Rey would know. Rey is the Design Building Technology Program Chair at South Texas College, meaning he understands home construction, and some of the houses in El Vista will need a healthy dose of repair.

The houses the Sanchezes are working on are Habitat homes. Miriam Morgan, the executive director of the Jefferson County Habitat chapter, said the homes were populated by some older folks and some folks with disabilities and the flooding was not their first brush with devastating disaster.

“These houses were built for victims of Hurricane Rita,” Morgan said.

Now, again, most of the residents are homeless—scattered across the state and region, living in Red Cross shelters or with friends and family.

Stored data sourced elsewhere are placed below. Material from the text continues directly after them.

Calculated properties

compound	space group	functional	result
NdS	#225	DFT (PBE)	DOS near EF (about ±0.2 eV) 1.842 states/eV per atom; mean carrier speed at the Fermi energy 1.287 10⁵ m/s; spin polarisation in the vicinity of the Fermi level 85.20 %; maximum local spin moment 3.201 μB
NaCl-type HfC	-	revPBE	DOS near EF (about ±0.2 eV) 0.141 states/eV per atom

Simulation summary

InAl4SbAs4 in Imm2, orthorhombic, +1.5% (001) biaxial strain; DFT-r2SCAN; length of lattice vector a 4.207 Å; b 4.207 Å; lattice constant c 28.86 Å; mass per unit volume 4.188 g/cc; mean NN distance 2.524 Å; shortest center-to-vertex distance in the As coordination polyhedron 2.488 Å
RbKO2 in C2/c, monoclinic, +0.75% axial strain in the [001] direction; DFT-HSE06; length of lattice vector a 6.921 Å; b 7.173 Å; lattice constant c 6.739 Å; mass per unit volume 3.115 g/cc; mean NN distance 2.108 Å; shortest center-to-vertex distance in the K coordination polyhedron 2.690 Å
GaAl2BN4 in I-4, tetragonal, external pressure of 6 GPa; DFT-r2SCAN; length of lattice vector a 4.197 Å; lattice constant c 8.317 Å; mass per unit volume 4.319 g/cc; mean NN distance 1.716 Å; shortest center-to-vertex distance in the N coordination polyhedron 1.613 Å; longest center-to-vertex distance in the N coordination polyhedron 1.613 Å
InAl4P4Sb in R3m, rhombohedral, -3% axial strain in the [11-20] direction; DFT-r2SCAN; length of lattice vector a 4.027 Å; lattice constant c 49.68 Å; mass per unit volume 3.413 g/cc; mean NN distance 2.398 Å; shortest center-to-vertex distance in the P coordination polyhedron 2.354 Å; longest center-to-vertex distance in the P coordination polyhedron 2.504 Å
PdSn in Pnma, orthorhombic; DFT-PBEsol; length of lattice vector a 6.124 Å; b 3.937 Å; lattice constant c 6.288 Å; mass per unit volume 9.864 g/cc; mean NN distance 2.658 Å [observed: a = 6.13 Å (oP8, on the paper's own axes)]
Mo3WO12 in P1, triclinic, +3% (001) biaxial strain; DFT-r2SCAN; length of lattice vector a 5.297 Å; b 5.434 Å; lattice constant c 7.488 Å; mass per unit volume 5.114 g/cc; mean NN distance 1.761 Å; shortest center-to-vertex distance in the W coordination polyhedron 1.773 Å
Sr4Sb2O in I4mm, tetragonal; DFT-r2SCAN; length of lattice vector a 4.974 Å; lattice constant c 17.37 Å; mass per unit volume 4.712 g/cc; mean NN distance 2.866 Å; shortest center-to-vertex distance in the Sr coordination polyhedron 2.491 Å; longest center-to-vertex distance in the Sr coordination polyhedron 3.905 Å
Al3GaP2As2 in Amm2, orthorhombic; DFT-r2SCAN; length of lattice vector a 3.942 Å; b 7.881 Å; lattice constant c 11.14 Å; mass per unit volume 3.478 g/cc; mean NN distance 2.399 Å; shortest center-to-vertex distance in the P coordination polyhedron 2.384 Å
Computed values

When the point defect Va_Pd^{×} (next to 8 Mg and 2 Pd) in SrMg9Pd3 in P-1 (26-atom supercell) is calculated with PBEsol, the mean outward relaxation of the nearest neighbours around the defect is 0.024 Å and the largest host-atom relaxation distance is 0.110 Å.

formula	system	theory	remark	highest occupied level of the slab relative to the vacuum level before the reaction [eV]	slab LUMO energy relative to vacuum before the reaction step [eV]	highest occupied orbital energy E_HOMO of the reacted slab (vacuum level at zero, any gaseous product desorbed) [eV]
(0001) face of 4H-SiC terminated by hydrogen	reaction NH2(g) + H* → NH3(g) (abstraction by a radical) at a surface Si atom, lateral cell size 0.98 nm²	r2SCAN+rVV10	its k-points omit Γ, so the gap may be too wide	-6.17	-3.02	-5.32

The volunteers must work urgently to resettle the residents, but also to save the homes. Morgan said the houses at the end of Texas Avenue were under five feet of water for days on end. The high water mark is etched onto the walls and only now, weeks later, are volunteers getting to the houses. Morgan said the house at the end of Texas Avenue is the third gut job Habitat volunteers have undertaken. They’re facing eight more. It’s slow work, in part because while volunteers want to come to help, lodging is tough. The hotels are already filled.

The Sanchezes have family in the area.

“I was so glad to get the call from these guys,” Morgan said.

Rey said the delays are not ideal.

“We need to clear the sheetrock and the house needs to be vented out,” Rey explained. “If not, everything in there can get moldy. And then we’ll have a serious problem.”

The longer the delay, the deeper the mold gets. If it takes to the wall studs, fixing the house will become much harder.

But first, the house needed to be cleared out.

Saturday morning, a few knick-knacks were left drying on a tarp in the yard, while everything else in the house still lay scattered. The carpet was still soaked. The smell of mold hung dense in the air.

Nevertheless, Rey was optimistic the house could be saved.

Rey’s wife, Laura, also works at South Texas College. She is the Associate Dean of Institutional Research and Effectiveness. Because they both work for the college, the Sanchezes also loaded up donations from colleagues and students from the South Texas College and brought them to the dean of Lamar State College Port Arthur. Rey explained that he asked the dean what he could bring for faculty and staff who had been hurt by the flooding.

Rey explained the dean told him the flood affected more than just the faculty and staff.

So, Rey said, they brought something for everyone.

Laura Sanchez helps to remove a couch.